As the Zoom technology ticks towards zero, one has a distinct sense of being part of a large and expectant virtual audience. Normal conventions are observed: the front-of-house announcements, the bell ringing for five, three and one minute, the murmur of the assembled crowd, dying abruptly in that magical moment when the silent spell descends.

The theatre’s latest offering is Faith Healer, Brian Friel’s monumental quartet of monologues swirling around the dubious career of Francis Hardy, a charismatic peripatetic healer and the two hapless individuals who share his life.
Who could forget Donal McCann’s fulminating incarnation of a character of which, in the Abbey’s 1980 production (and subsequent 1990 revival), he took total ownership. McCann once admitted that acting was something he could do but that it frightened him because he was very good at it. He thought that Faith Healer would put ‘the tin hat’ on him because, standing on stage delivering Friel’s lines night after night, it became part of him. He came to feel and understand profoundly what the play meant. Indeed, Friel himself declared that hearing the play through McCann’s voice had clarified certain sections of it for him.
Even in these stripped-back, unnatural conditions, Michael Sheen’s will endure as one of the finest performances of this challenging, disturbing role. It demands to come into a full production when normality returns.
With his long, curly hair slicked back, his greying beard bristling, an exaggerated swagger and a knowing twinkle in his eye, Sheen fully lives up to The Fantastic Francis Hardy billing on his grubby publicity poster. He is a conman, a dissembler, who, of his own admission, does what he does simply because he can.
The ‘fantastic’ superlative is the invention of his devoted manager Teddy (David Threlfall), an old school show-biz promoter who lives for and through his stable of bizarre, small-time performers, whether Rob Roy the piping whippet or the pitiful Miss Mulatto and her pigeons.
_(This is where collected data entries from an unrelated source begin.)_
Calculated properties

Al₂SeO₆ (P321, No. 150)
functional: DFT-r2SCAN
mass density: 4.75 g/cm^3
ΔE vs. competing phases: 29 meV atom⁻¹
cohesion energy: 5.06 eV per atom

PbBi₄Nb₂O₁₁Te (Pmc2₁, No. 26)
functional: DFT-r2SCAN
shear modulus G: 37 GPa
Young's modulus (Y): 91 GPa

ZnBe₃Te₄ (I4̄2m, No. 121), carriers: holes
functional: PBEsol, with HSE06's band energies
percentage of hole resistivity due to acoustic phonon scattering (rounded to the nearest 5%): 10 %
hole density-of-states effective mass (HSE06 bands): 0.47 m0

scandium(III) sulfide (Fddd, No. 70)
functional: derived from AMSET without the carriers' screening of phonons (r2SCAN's bands fitted to HSE06's, with spin-orbit coupling), and from the phonons' Boltzmann equation (r2SCAN)
peak p-type ZT at 600 K with the lattice thermal conductivity scaled from 300 K: 0.14

GaAlS₃ (Cc, No. 9), temperature: 300, mass of: Ga, mass: 178.5
functional: Boltzmann equation in r2SCAN, with Ga's mass set to 178.5
r2SCAN Boltzmann-transport lattice thermal conductivity κ_lat at 300 K, averaged over x, y and z, with the mass of one element artificially changed: 7.80 W/mK
phonon thermal conductivity κph in the highest-κ direction at 300 K, from the Boltzmann equation with r2SCAN and a modified mass for one element: 10.70 W/mK
smallest principal component of the lattice thermal conductivity tensor at 300 K from the Boltzmann transport equation with r²SCAN and a modified mass for one element: 6.14 W/mK
ratio of maximum to minimum directional lattice thermal conductivity at 300 K from the Boltzmann transport equation with r2SCAN and an altered atomic mass for one element: 1.74
isotopically pure average lattice thermal conductivity at 300 K (r2SCAN, BTE, one element's mass changed): 7.94 W/mK
r²SCAN BTE mode-averaged phonon linewidth normalized by frequency at 300 K with mass substitution on one element: 1.04 %

CuMg2AlTe4 (I-4), wavelength: 355, thickness: 2000, diameter: 80, bias: 5, gap: HSE06, bands: semilocal
functional: HSE06, with r2SCAN's spin-orbit correction
calculated photodiode band gap: 2.41 eV

Sc₂GaS₄ (C2/m, No. 12)
functional: DFT-r2SCAN
average volume per atom: 23 A^3/atom

PbSnGeTe₃ (Cm, No. 8), temperature: 600, bands: hse06, carriers: holes, doping: 19
functional: r2SCAN's bands fitted to HSE06's (with spin-orbit coupling)
Eg of the adopted band structure in HSE06 with spin-orbit interaction: 0.40 eV

BiMgSiBO6 (P21/c)
functional: DFT-HSE06
average volume per atom: 10 A^3/atom

Ba₂Sc₂SnS₆ (P1̄, No. 2)
functional: DFT-HSE06
calculated VBM–CBM gap: 2.4 eV

Na₅CuSb₂ (Pmma, No. 51)
functional: HSE06+D3
E_form: -0.4 eV per atom

Mg₂Si₅O₁₂ (I222, No. 23)
functional: DFT-r2SCAN
high-frequency dielectric constant: 2.26
min ω_opt(Γ): 20 1/cm
top of the phonon spectrum at Γ with the LO–TO correction applied: 1202 1/cm

ErSiS (P3m1, No. 156)
functional: r2SCAN, for the best-conducting or the mean polarisation
remark: above a zero of ε1 at 2.12 eV that is too damped to count
energy ħω_pl of the lowest plasma resonance (highest-conductivity or mean polarisation): 18.47 eV

Li3CuO2F2 (C2/m)
functional: the Bethe-Salpeter equation (on r2SCAN's bands)
Eb^BSE (lowest singlet exciton): 1.736 eV
singlet–triplet energy gap ΔEST: 578.4 meV
polarization-maximized oscillator strength of the lowest bright excitonic transition: 0.4 per nm³
total oscillator strength f_tot of the first bright exciton: 0.13 per nm³
offset above S1 of the lowest singlet exciton that is not optically dark: 1012 meV
energy of the first bright exciton relative to the lowest singlet exciton: 1072 meV

Nb₂V (P3̄m1, No. 164)
functional: r2SCAN+D4
average volume per atom: 17 A^3/atom

rubidium hexafluoroplumbate (P3̄m1, No. 164), (101̄0) face
functional: DFT-r2SCAN
surface energy: 0.2 J/m2

Hg₂ZnTe₃ (Cmc2₁, No. 36)
functional: r2SCAN with the gap of HSE06, with independent particles
248 nm k value of the film: 1.44
refractive index n of the film at 248 nm: 2.08

CaScHf2Ni2CuSn2Sb2 (R3m), temperature: 300
functional: Boltzmann equation in PET-MAD, on a structure that the potential relaxed and DFT didn't
ratio of coherences' conductivity κC to total lattice thermal conductivity at 300 K (Boltzmann equation, machine-learned force field): 3.05 %
proportion of heat-carrying phonon scattering due to 4-phonon interactions at 300 K (Peierls-Boltzmann equation, machine-learning force field): 4.2 %
phonon mean-free-path at a normalised accumulated thermal conductivity of 0.5 at 300 K (Peierls–Boltzmann equation, ML interatomic potential): 38.5 nm
lattice thermal conductivity κa at 300 K (Boltzmann transport, ML potential): 5.02 W/mK
lattice thermal conductivity along the b axis at 300 K from the Boltzmann transport equation with a machine-learning potential: 5.02 W/mK
κL,c(300 K) from MLIP + phonon BTE: 2.03 W/mK

LiFe₂Ga₂RhO₈ (P4₃2₁2, No. 96)
functional: r2SCAN+U
E_form: -1.8 eV per atom

NaCaNb2O6 (Pmn21)
functional: DFT-r2SCAN
mass density: 4.78 g/cm^3
ΔE vs. competing phases: 5 meV atom⁻¹
cohesion energy: 6.24 eV per atom
electronic density of states at the Fermi level N(EF): 0.21 per eV per atom

PaOsSb (F4̄3m, No. 216)
functional: DFT-r2SCAN
incompressibility: 154 GPa

K₂Tl₄La₂SeS₅ (Pm, No. 6), spin-restricted
functional: r2SCAN+rVV10
mass density: 5.36 g/cm^3
cohesion energy: 4.10 eV per atom

CsInSb3As (Pnma)
functional: DFT-r2SCAN
mass density: 5.24 g/cm^3
ΔE vs. competing phases: -14 meV atom⁻¹
cohesion energy: 2.64 eV per atom

KTeO₃ (Fm3̄m, No. 225)
functional: DFT-r2SCAN
incompressibility: 148 GPa

Y2BiO (P4/nmm), (001) surface
functional: DFT-r2SCAN
work function Φ: 2.5 eV

Be2TeSe (I-42d)
functional: HSE06+D3
net magnetic moment μ: 0.0 Bohr magnetons per atom

GeSeS (Pnna), carriers: holes
functional: HSE06 with spin-orbit coupling where it matters, at 300 K
density of states effective mass of holes calculated with the HSE06 hybrid functional: 5.08 m0

TaNb (Pm3̄m, No. 221)
functional: DFT-r2SCAN
intermediate-to-maximum principal plasma frequency ratio: 1
fraction of incident solar radiation absorbed by a flat surface: 32 %
luminous transmittance in daylight (10 nm film): 34 %
plasmonic FOM (−Re ε/Im ε) at 633 nm: 0.30
reflectance at 633 nm: 50 %
variation of reflectance R with polarisation at 633 nm: 0 points

Mg₃Ta₂W₃Au₄ (P4/mmm, No. 123)
functional: DFT-r2SCAN
mass density: 14.26 g/cm^3
cohesion energy: 5.17 eV per atom
electronic density of states at the Fermi level N(EF): 0.39 per eV per atom

TmCuZnS₃ (R3m, No. 160), temperature: 300
functional: r2SCAN+rVV10
lattice contribution to the thermal conductivity at 300 K, maximized over direction (Boltzmann equation, r2SCAN functional): 8.48 W/mK
average LTC at 300 K excluding isotope scattering, from r2SCAN Boltzmann transport calculations: 7.65 W/mK
r2SCAN BTE 4ph share of heat-carrying phonon scattering at T = 300 K: 15.4 %
r2SCAN BTE mean free path Λ50 at 50% thermal conductivity accumulation at 300 K: 92.9 nm
κL along a at 300 K (BTE, r2SCAN): 8.48 W/mK
b-axis κl at T = 300 K obtained by solving the BTE with the r²SCAN functional: 8.48 W/mK

Li₆Mg₃CrGe₂O₁₂ (Pm, No. 6)
functional: r2SCAN+U
mass density: 3.24 g/cm^3
ΔE vs. competing phases: 27 meV atom⁻¹

Rb₂AgSbTe₄ (I4̄2m, No. 121)
functional: DFT-HSE06
average volume per atom: 38 A^3/atom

In Francis Hardy he is in no doubt that he has struck gold.
Friel is the master of creating recurring dramatic motifs, which endow each play with a distinctive identity: the split personality of Gar O’Donnell in Philadelphia, Here I Come!, the dance metaphor of Dancing at Lughnasa, the bilingual dialogue of Translations. Here it is the repeated recitation of the small, dying towns of Wales and Scotland, where Hardy has shamelessly plied his dangerous trade.
Sheen unleashes on them the full welly of his native Welsh musicality, rolling through every vowel and consonant: Llanblethian, Llanfyllin, Cwmllynfell, Aberaeron, Aberdaron. He is sure-footed, eloquent and boastful, revelling in the lives he has invaded before stumbling slightly over the mention of the Scottish town of Kinlochbervie, scene of a terrible personal tragedy.
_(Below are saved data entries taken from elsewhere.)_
DFT results

crystal & symmetry & system & method & result \\
\hline
KNaTa$_{2}$O$_{6}$ & Fm$\bar{3}$m & - & DFT-r2SCAN & shear modulus 129.2 GPa; Young's modulus 322 GPa \\
3R-NbS$_{2}$ & - & - & r2SCAN+rVV10 & net magnetic moment 0.00 μB per atom \\
KFeSb$_{2}$O$_{5}$ & C2 & - & r2SCAN+U & net magnetic moment 0.00 μB per atom \\
KCuMn$_{2}$O$_{6}$ & C2/m & gap: HSE06, wavelength: 589, thickness: 500 & r2SCAN+U with independent particles and HSE06's gap, at long wavelengths & long-wave refractive index by independent particles 2.20; long-wave birefringence by independent particles 0.399 \\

Indira Varma’s quiet, beautifully understated intervention as his wife Grace begins to fill in the gaps in Hardy’s mendacious biographical jigsaw. The daughter of an Irish judge, who uses words like ‘mountebank’ and ‘chicanery’ when speaking of his son-in-law, Varma’s Grace is damaged and fragile, voluntarily in thrall to a man who has mistreated and exploited her and yet who has given her some of the happiest times of her life.

In contrast with Varma’s stillness, the cogs are turning at full throttle in Threlfall’s actorly Teddy, reliant on a bottle of booze to help him relive the memories and emotions, which will forever haunt him. He is at his most engaging, when he quaveringly reveals the truth of Grace’s fate, the tender feelings he has harboured for her, the magnificence of Frank’s Llanblethian performance and the drunken night with the wedding guests in Ballybeg (Friel’s fictional Donegal home place), when the faith healer succumbs to his own myth.
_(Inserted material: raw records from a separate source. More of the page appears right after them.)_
Calculated properties

According to r²SCAN, CrCaOTe2(001) surface [C2/m, no. 12] (top layer Te, then Ca) has a WF of 4.8 eV.

According to r2SCAN+rVV10, ordered CuInTe1.5S0.5(110) surface [C2, no. 5] (top layer Cu, then Te, from the bulk band edges) has an electron affinity (EA) of 4.5 eV.

According to r2SCAN+rVV10, Ba3AsN(110) surface [C2/m, no. 12] (top layer BaAs, then 2 Ba) has a surface energy γ of 0.5 J/m^2.

According to r²SCAN, Nb2TaB4(101) surface [Immm, no. 71] (top layer B, then Nb) has a WF of 4.2 eV.

According to r2SCAN+rVV10, the (102) surface of beta-V2O5 [P21/m] (ending in O over V, O, O, O, 2 O, 2 V, 2 O, V and O) has a surface energy γ of 0.4 J/m^2.

At the r2SCAN with HSE06 band edges level, O vacancy in cotunnite HfO2 [Pnma] (site 4c at 0.48 0.25 0.84) (remark: further charges may be stable) shows a ZPL (h⁺ capture at q = +1) of 3.63 eV, a reorganisation energy λ for hole capture by a centre of charge +1 of 1.07 eV, a ⟨ħω⟩ (h⁺ capture, initial q = +1) of 49 meV, a lower-bound Huang-Rhys factor for capture of a hole by the defect with charge +1 of 21.8, a crossing-point barrier for nonradiative multiphonon hole capture by the center in charge state +1 of 1.53 eV and a photoluminescence peak energy for radiative recombination of a valence-band hole with the defect in charge state +1 of 2.56 eV.

At the r2SCAN with HSE06 band edges level, a vacancy on the scandium sublattice (VSc) in lithium scandium oxide (LiScO2) [I41/amd, no. 141] (at the allowed chemical potentials that minimize its formation energy) (remark: further charges may be stable) shows a defect formation energy of the +1 charge state for E_F at the valence band edge of 4.33 eV, a defect formation energy of the 0 charge state for E_F at the valence band edge of 5.63 eV, a defect formation energy of the -1 charge state for E_F at the valence band edge of 7.26 eV, a defect formation energy of the -2 charge state for E_F at the valence band edge of 7.77 eV and a defect formation energy of the -3 charge state for E_F at the valence band edge of 9.51 eV.

At the r2SCAN+rVV10 level, GaSbS3(111) surface [Pnma, no. 62] (top layer S, then Sb, S and S) shows a Δz of surface S (positive away from the slab center) of 0.28 angstrom.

Rarely has the play resounded with such power as in the final monologue, when the jigsaw is completed. The precision timing and uncompromising truthfulness of Sheen’s interpretation take the dénouement into terrifying, unearthly territory. As the threatening character of the crippled McGarvey lurks in the darkness, he knows what is to come yet is powerless to evade it. He yearns to confront it. He welcomes it. He leaves us with a triumphant declaration, “I was renouncing chance”.